**What you should do**: Within the entries below, find the portion that opens with the line containing "refractive index at 589 nm including excitonic effects: 1.923" and closes with the line containing "Ga1 In1 Se4 Sr1 [I222]". Retype that portion exactly and only.

[Stored data]
※

DFT results

According to r²SCAN, Be(BF4)F in P63mc has a volume of 17 Å³/atom.

According to r²SCAN+rVV10, wurtzite magnesium selenide has a volume of 26 Å³/atom.

According to r²SCAN, thorium oxide (ThO₂) in Fm-3m has a volume of 15 Å³/atom. Measurements on it find a volume of 14.63 Å³/atom (diffraction).

According to r²SCAN, Zr₃Ni₇B₂ in R-3m has a volume of 12 Å³/atom.

At the HSE level, Pb2Cl3F in Fmm2 shows a volume of 28 Å³/atom.

At the r²SCAN+rVV10 level, NaZnAs in P4/nmm shows a volume of 20 Å³/atom.

At the r²SCAN level, Ca7Gd2O10 in R-3m shows a volume of 14 Å³/atom.

According to r²SCAN+U, GeVO₄ in I4₁md has a volume of 10 Å³/atom.

At the r²SCAN level, K₂Ba₄W₂O₁₁ in P1 shows a volume of 17 Å³/atom.

According to r²SCAN, V5Ir2Si in Pmm2 (no spin) has a volume of 13 Å³/atom.

According to GGA-PBE, chromium trichloride (CrCl₃) in R-3 has a volume of 27 Å³/atom. Measurements on CrCl3 (P3212) find a volume of 22.60 Å³/atom (diffraction).

According to GGA-PBE, RbAlS₂ in C2/c has a volume of 30 Å³/atom.

At the r²SCAN level, OsPTe in P2₁/c shows a volume of 19 Å³/atom.

According to r²SCAN+rVV10, Mg₅CdP₂N₂ in P4/mmm has a volume of 15 Å³/atom.

According to r²SCAN, YAlF₆ in R-3 has a volume of 15 Å³/atom.

At the vdW-DF3-opt2 level, AuIrS2 in P2/c shows a volume of 19 Å³/atom.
{"formula": "HgO", "sg": "P3221", "case": "+0.8% uniaxial strain along [0001]", "xc": "rVV10", "remark": "doubtful: two programs disagree under rVV10", "calculated E_gap [eV]": 1.10, "measured": "unstrained HgO (Pnma): band gap 2.2 eV (at an unstated temperature)"}
{"formula": "Pb3Sn2S3Se2", "sg": "R3m, rhombohedral", "case": "at a pressure of 1 GPa", "xc": "r2SCAN", "calculated E_gap [eV]": 0.15}
{"formula": "Ta2CuAl3", "sg": "R-3m, rhombohedral", "xc": "MACE-MPA-0 (machine-learned potential)", "Voigt–Reuss–Hill shear modulus [GPa]": 101.8, "isotropic Young's modulus in the Voigt–Reuss–Hill (VRH) scheme [GPa]": 256.9, "c11 [GPa]": 319.3, "c12 [GPa]": 113.2, "c13 [GPa]": 105.0, "c33 [GPa]": 329.7}
{"formula": "Sr2CaZn", "sg": "P4mm, tetragonal", "xc": "SevenNet-0 (machine-learned potential)", "V/N [Å^3/atom]": 39.1}
{"formula": "Ge5SSeTe3", "sg": "Cm, monoclinic", "case": "ε_biax = +1% in the (001) plane", "xc": "PBEsol", "V/N [Å^3/atom]": 24.3}
{"formula": "Hf4PdAg", "sg": "Cmmm", "xc": "PBEsol", "DOS within ~0.2 eV of EF [states/eV per atom]": 0.513}
{"formula": "BeMgCd2Te3Se", "sg": "Cm, monoclinic", "xc": "PBEsol", "polycrystalline P-wave velocity [km/s]": 3.670, "vt (polycrystal) [km/s]": 1.849, "ΘD (elastic) [K]": 201.2}
{"formula": "SrPdPt2O6", "sg": "Cmmm, orthorhombic", "xc": "HSE06", "calculated E_gap [eV]": 1.63}
{"formula": "Zr2AuZn", "sg": "Pmm2", "xc": "PBEsol", "electron-phonon resistivity at 300 K [uOhm cm]": 47.8}
{"formula": "Sc8Zr2ZnHg", "sg": "I4/mmm, tetragonal", "case": "uniaxially strained by -2% along [110]", "xc": "PBEsol", "V/N [Å^3/atom]": 21.8}
{"formula": "Hf2GeS4Se2", "sg": "Cm, monoclinic", "case": "-1.5% uniaxial deformation along [010], cell otherwise fixed", "xc": "LDA", "elastic strain energy [meV atom⁻¹]": 2.194, "σ_uniaxial (tensile > 0) [GPa]": -1.948}
{"formula": "Sn5PbSiO8", "sg": "Imm2, orthorhombic", "xc": "r2SCAN", "remark": "doubtful: the cell and its end members may not have kept one structure", "mixing enthalpy with respect to F-43m Sn6SiO8 and F-43m Pb6SiO8 [meV atom⁻¹]": -10.07}
{"formula": "Zr5Co", "sg": "P4/mmm", "case": "on the lattice of Ti5Co", "xc": "r2SCAN", "DOS within ~0.2 eV of EF [states/eV per atom]": 0.825}
{"formula": "MoNb3C2N2", "sg": "P3m1, trigonal", "xc": "PBEsol", "remark": "without LO-TO splitting", "highest-frequency Γ mode without LO–TO splitting [cm⁻¹]": 716}
{"formula": "TiAuIn2", "sg": "P4/mmm", "case": "-3.6% uniaxial strain along [001]", "xc": "optB88-vdW", "remark": "without LO-TO splitting", "highest-frequency Γ mode without LO–TO splitting [cm⁻¹]": 210}
{"formula": "BaPtNiAs2", "sg": "I-4m2, tetragonal", "xc": "PBEsol", "min. optical phonon freq. at Γ (imag. as negative) [cm⁻¹]": -51.04}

Simulation summary

1. AlAs5B2Ga2 in Cm, (0 1 0) face, film 7.4 angstroms in thickness: r2SCAN+SOC theoretical band gap E_g 1.12 eV
2. Hf2FePtSb2 in I-42d: r2SCAN theoretical band gap E_g 1.30 eV
3. ordered In0.8Al0.2N in I-4m2, (1 0 0) face, film 5.1 angstroms in thickness: r2SCAN (remark: doubtful: the cells may differ in a second way, such as a distortion that only some of them made, so their differences needn't come from the stated change) theoretical band gap E_g 0.58 eV
4. α-PbCl2-type F2Mn: PBEsol+DMFT (remark: not the ground state) theoretical band gap E_g 5.87 eV; vs observed: F2Mn (phase not stated): band gap = 9.9 eV (polymorph uncertain)
5. CsRbCaCl4, (100) film, about 8 Å thick: PBEsol theoretical band gap E_g 4.55 eV
6. Ga2PSb in C2/m: vdW-DF2 theoretical band gap E_g 0.00 eV
7. WB4 in P63/mmc, (10-10) surface, 5.1 Å film: r2SCAN+SOC theoretical band gap E_g 0.00 eV
8. Ti4SiC2Sb in P-6m2, (11-20) surface, 4.7 Å film: HSE06 theoretical band gap E_g 0.00 eV
9. Li4Hf3TiRh4Pb4 in P-43m: HSE06 theoretical band gap E_g 1.55 eV
10. intermetallic Ti5Au2Al in I4/mmm: HSE06 theoretical band gap E_g 0.00 eV
11. PdCo2NiGe2 (palladium cobalt nickel germanide) in P3m1, (11-20) face, film 8.0 angstroms in thickness: HISS theoretical band gap E_g 0.00 eV
12. intermetallic HfIrCoIn in F-43m, (1 1 0) face, film 9.0 angstroms in thickness: HSEsol theoretical band gap E_g 0.00 eV
13. Ba2CrF6 (barium chromium fluoride) in Cmce: r2SCAN0 theoretical band gap E_g 5.28 eV
14. KN3 (potassium nitride) in R-3m, (11-20) face, film 10.3 angstroms in thickness: LAK theoretical band gap E_g 4.09 eV
15. CsRb2LaF6 (cesium rubidium lanthanum fluoride) in C2/m, (0 1 0) face, film 7.0 angstroms in thickness: r2SCAN theoretical band gap E_g 6.07 eV
16. SrRhAs (strontium rhodium arsenide) in P63/mmc, (11-20) face, film 6.2 angstroms in thickness: LDA theoretical band gap E_g 0.00 eV
17. Cl2Se2Th in C2/m, isolated sheet, 3-layer: HSE06+D3(BJ) theoretical band gap E_g 2.18 eV
18. LaTl2BiSe4 (lanthanum thallium bismuth selenide) in P2/m: evGW0@r2SCAN theoretical band gap E_g 1.11 eV
19. Rh4Al3GaGe2 (rhodium aluminum gallium germanide) in Cm: PBEsol theoretical band gap E_g 0.00 eV
20. SnGeSi4 in I-4m2: optPBE-vdW theoretical band gap E_g 0.38 eV
21. HI2K in I4/mcm, (1 0 0) face, film 7.9 angstroms in thickness: HSE06 theoretical band gap E_g 5.05 eV
22. WMo in Fd-3m, (111) surface, 14.5 Å film: HSE06 theoretical band gap E_g 0.00 eV
23. PaO2 (protactinium oxide) in Fm-3m, (3 1 1) face, film 8.1 angstroms in thickness: r2SCAN theoretical band gap E_g 0.00 eV
24. W2MoS6 (tungsten molybdenum sulfide) in Cm: rev-vdW-DF2 theoretical band gap E_g 0.95 eV
25. CsKZn2SbP in C2/m: AM05 theoretical band gap E_g 0.41 eV
26. Cu2InSn in Pmmn, (100) surface, 6.1 Å film: LDA theoretical band gap E_g 0.00 eV
27. Hg4MgS2Se3 in Imm2: HSE06 theoretical band gap E_g 0.64 eV
28. AgF2 (silver fluoride) in I4/mcm: HSE06 theoretical band gap E_g 1.00 eV; vs observed: AgF2 (alpha-AgF2, Pbca): band gap = 2.2 eV (ceramic, spectroscopic ellipsometry)
29. intermetallic Ti4Ag3 in I4/mmm, (1 1 0) face, film 4.1 angstroms in thickness: r2SCAN theoretical band gap E_g 0.00 eV
30. intermetallic MgTi in P4/nmm: PBEsol theoretical band gap E_g 0.00 eV
31. Hf2Ge (hafnium germanide) in I4/mcm, (1 0 1) face, film 10.2 angstroms in thickness: PBEsol theoretical band gap E_g 0.00 eV; vs observed: bulk Hf2Ge (I4/mcm): band gap = 0 eV (metallic, no gap)
32. ZrS (zirconium sulfide), thin film exposing the (100) face, roughly 9 Å in thickness, outermost S sites occupied by O: HSE06 theoretical band gap E_g 0.00 eV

Simulation summary

β1-Cu3Al in Fm-3m / DFT (r2SCAN) / width of the clear window above the lowest plasmon: 0.01 eV / width of the hyperbolic range of photon energy: 0.00 eV / chroma C*: 48 / lightness L*: 91 / redness a*: 5 / yellowness b*: 48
DFT results

calcium cobalt rhodium oxide (Ca3CoRhO6) [R-3c, no. 167] was studied in optPBE-vdW (remark: doubtful: the run may have ended in a false, metastable or unconverged electronic or spin state), where its density of states within about 0.4 eV of the Fermi energy equals 0.481 states/eV per atom and its spin polarization around the Fermi energy equals -53.16 %.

Calculated properties

[PET-OMAD-S (machine-learned potential)] ZrSn3S6Te2 (Cm), +3.6% biaxial strain in the (001) plane: V/N = 26.9 Å³ per atom
[PBE] CuIn₂AsS₂ (I4̄m2, No. 119): V/N = 24.3 Å³ per atom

Simulation summary

low-density a-InGaZnO₄ model with ρ = 5.24 g·cm⁻³, Zn atom (bonded to 3 O; to 4 O without the defect; 3.09 Å from the defect) at an O vacancy (charge +2; the missing O was bonded to 1 In, 1 Ga and 1 Zn; nearest metals In at 1.8 Å, Zn at 2.1 Å, Ga at 2.5 Å, Zn at 2.8 Å and Zn at 3.1 Å) by HSE06 on r2SCAN geometries (remark: such values missed their lab check; a learned potential made the glass; includes a lasting rearrangement of the glass) -> zinc-67 quadrupolar coupling C_Q 48.3 MHz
DFT results

rev-vdW-DF2 gives a free-standing 2D crystal of α-germanium selenide (space group No. 62) (2L) (remark: doubtful) a cleavage energy of 0.47 J/m^2. DFT-r2SCAN predicts that the (0001) surface plane of rhombohedral MgCuO₃ (space group R-3, #148) (9.1-Å-thick slab) has a surface formation energy of 0.81 J/m^2. DFT-PBEsol gives monoclinic tungsten molybdenum carbide W$_{2}$MoC$_{3}$ (space group No. 8) a cell volume per atom of 10.3 Å3/atom. When the (110) surface of Ta (Im-3m) is measured, the work function is 4.73 eV (bcc, single crystal, (110) face). DFT-r2SCAN gives the (110) surface of Ta (space group Im-3m) (18.6 Å film) a WF of 4.86 eV. r²SCAN+rVV10 predicts that the (110) surface of NiRu (space group P4/mmm) (10.9 Å film) (remark: doubtful: it includes the strain energy of another functional's geometry) has a surface formation energy of 3.17 J/m^2. DFT-PBE predicts that a neutral vacancy on the Nb sublattice (next to 3 C and 1 N) in trigonal Nb$_{2}$CN (space group No. 156) (periodic cell with 36 atoms) has an average DOS within approximately ±0.4 eV of the Fermi level of 0.555 states/eV per atom. DFT-PBE gives the (010) surface of Hf2TaNbC4 (space group C2/m) (6.4 Å film) an average nearest-neighbor distance of 2.122 Å, a film thickness t from the outermost nuclear positions of 4.770 Å and a shortest interatomic distance of 2.058 Å. RPBE gives the (11$\bar{2}$0) facet of hexagonal intermetallic PdNi (space group No. 187) (8.1 Å thick layer) (remark: doubtful: it includes the strain energy of another functional's geometry) a surface formation energy of 1.30 J/m^2.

We ran phonons alone in r2SCAN, at 300 K on Hf5B6 in Cmmm and found that its electronic mean free path ℓ at T = 300 K calculated with r²SCAN is 8.2 nm.
When Sn3Se4 in R-3m is calculated with HSE06+D3, the total magnetic moment per atom is 0.00 μB/atom.
When stannite copper cadmium tin sulfide in I-42m is calculated with HSE06, the E_form is -0.54 eV atom⁻¹.
When ordered Mg0.5Hg0.5Te in I-42d (temperature: 300) is calculated with Boltzmann equation in r2SCAN, the orientationally averaged κ_lat at 300 K from r2SCAN is 0.804 W m⁻¹ K⁻¹, the lowest directional κ_L at 300 K (r2SCAN, phonon BTE) is 0.80 W m⁻¹ K⁻¹, the lattice thermal conductivity anisotropy ratio κ_max/κ_min at 300 K (BTE, r2SCAN) is 1.03, the average relative linewidth ⟨Γ/ω⟩ at 300 K from the r2SCAN phonon Boltzmann equation is 4.44 % and the Wigner coherence term as a fraction of the total lattice thermal conductivity at 300 K (r2SCAN, Boltzmann transport) is 10.28 %.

Calculated properties

| Formula | Method | Remark | VBO (film − the substrate) [eV] | CBO (film − the substrate) [eV] |
|---|---|---|---|---|
| BaTiO3 (11-20) [R3m] with a ZnIn2Se4 (100) [I-4] overlayer | r²SCAN+rVV10 with HSE06 band edges | - | 1.72 | -0.13 |
| ZnO2H2 (101) [P212121] with a Sr2Ge (100) [Pnma] overlayer | r²SCAN+rVV10 with HSE06 band edges | - | 4.46 | 0.32 |
| P3121 Te(10-10) on Ima2 Ba2In2O5(100) | r²SCAN+rVV10 with HSE06 band edges | - | 2.00 | 0.23 |
| HfSe3 (101) [P21/m] with a Si3N4 (10-10) [P63/m] overlayer | r²SCAN+rVV10 with HSE06 band edges | - | -1.30 | 3.66 |
| P63/mmc WS2(0001) on 6H SiC(0001)B | r²SCAN+rVV10 with HSE06 band edges | - | 0.23 | -1.18 |
| CuAlSe2 (110) [I-42d] with an AlAs (110) [F-43m] overlayer, fit 3 | HSE | this method missed its lab check | 0.24 | -0.09 |
| Ba2SnO4 (001) [I4/mmm] with a MgSiAs2 (001) [I-42d] overlayer | r²SCAN+rVV10 with HSE06 band edges | - | 3.11 | 0.44 |
| Ca2Si (001) [Pnma] with a PbO (100) [Pbcm] overlayer | r²SCAN+rVV10 with HSE06 band edges | - | -2.62 | -0.40 |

According to PET-OMat-S (machine-learned potential), the point defect Bi_Sn (6-fold site) in SrSn2Te3 (space group Pmc2_1, #26) (1/8 substitution) has a substitution energy E_sub of 0.65 eV.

formula, symmetry, method, result
Fe2Ni3Cd3Ga2, Cmcm, DFT (PBE), unit cell dimension a 4.072 Å; cell length b 12.40 Å; unit-cell edge length c 12.25 Å
InAlN2, P3m1, DFT (PBE), ρ_calc 5.318 g/cc; avg. NN distance rNN 1.967 Å; unit cell dimension a 3.336 Å; unit-cell edge length c 5.500 Å; Al-site bond distance averaged over the first neighbor shell 1.875 Å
First-principles data

TeO3 [R-3c], +0.8% uniaxial strain along [0001]
functional: G0W0+BSE
refractive index at 589 nm including excitonic effects: 2.087

Mg2 O4 Si1 [Cmc2_1], +2.4% (001) biaxial strain
functional: HSE06+BSE
refractive index at 589 nm including excitonic effects: 1.814
expt.: unstrained Mg2 O4 Si1 (olivine): refractive index 1.651 (at 589 nm, mean index)

Mg2 O1 S1 [Pmmn], pressurized to 4 GPa
functional: HSE06+BSE
refractive index at 589 nm including excitonic effects: 2.279

Ba1 H1 I1 O1 [P6_3mc], pressurized to 1.5 GPa
functional: G0W0+BSE
refractive index at 589 nm including excitonic effects: 1.904

Mg3 O4 Zn1 [Pmmm], +1.2% (001) biaxial strain
functional: HSE06+BSE
refractive index at 589 nm including excitonic effects: 1.932

Ga1 O4 Sb1 [P2/c]
functional: HSE06+BSE
refractive index at 589 nm including excitonic effects: 2.057

zincblende AlP [F-43m]
functional: HSE06+BSE
refractive index at 589 nm including excitonic effects: 3.112
expt.: refractive index 3 (zincblende, 298 K)

Mg1 O5 Sn2 [Cmcm]
functional: HSE06+BSE
refractive index at 589 nm including excitonic effects: 1.957

Cl4 Pb1 Sr1 [P4/mmm]
functional: HSE06+BSE
refractive index at 589 nm including excitonic effects: 2.166

Cd1 Mg1 O2 [R-3m]
functional: HSE06+BSE
refractive index at 589 nm including excitonic effects: 2.200

Ga3 In1 N6 Sc2 [P-3m1], cell parameters taken from Sc2InAl3N6
functional: HSE06+BSE
refractive index at 589 nm including excitonic effects: 2.872

C1 N1 [Pnnm], under uniaxial strain of +1% in the [010] direction
functional: HSE06+BSE
refractive index at 589 nm including excitonic effects: 2.282
expt.: C1 N1 (Pbca): refractive index 1.462 (film, at 670 nm, 100 K, two-laser interferometry)

Ba2 F8 Si1 [C2/m]
functional: HSE06+BSE
refractive index at 589 nm including excitonic effects: 1.521

Al3 Ga1 N4 [Amm2], -1% (001) biaxial strain
functional: HSE06+BSE
refractive index at 589 nm including excitonic effects: 2.317

I4 K1 Rb3 [Cmmm], -3% (001) biaxial strain
functional: HSE06+BSE
refractive index at 589 nm including excitonic effects: 1.923

Ba4 Ca2 Hf1 O8 [I4/mmm]
functional: HSE06+BSE
refractive index at 589 nm including excitonic effects: 2.032

Br1 Cl3 N4 Th4 [I4mm]
functional: HSE06+BSE
refractive index at 589 nm including excitonic effects: 2.419

Ga1 In1 Se4 Sr1 [I222]
functional: HSE06+BSE
refractive index at 589 nm including excitonic effects: 2.809

Mg1 S6 Sr5 [C2/m], under uniaxial strain of +1.2% in the [010] direction
functional: HSE06+BSE
refractive index at 589 nm including excitonic effects: 2.372

Al1 N2 Y1 [C2/m]
functional: HSE06+BSE
refractive index at 589 nm including excitonic effects: 2.516

Cl1 F2 Li3 [P-3m1]
functional: HSE06+BSE
refractive index at 589 nm including excitonic effects: 1.686

B1 Ga1 Li2 S4 [I-4]
functional: HSE06+BSE
refractive index at 589 nm including excitonic effects: 2.450

MgHfO3 [C2/m]
functional: HSE06+BSE
refractive index at 589 nm including excitonic effects: 2.035

Ag3 Ga1 O8 P2 [C2/m]
functional: HSE06+BSE
refractive index at 589 nm including excitonic effects: 1.983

※

**Solution below**:
refractive index at 589 nm including excitonic effects: 1.923

Ba4 Ca2 Hf1 O8 [I4/mmm]
functional: HSE06+BSE
refractive index at 589 nm including excitonic effects: 2.032

Br1 Cl3 N4 Th4 [I4mm]
functional: HSE06+BSE
refractive index at 589 nm including excitonic effects: 2.419

Ga1 In1 Se4 Sr1 [I222]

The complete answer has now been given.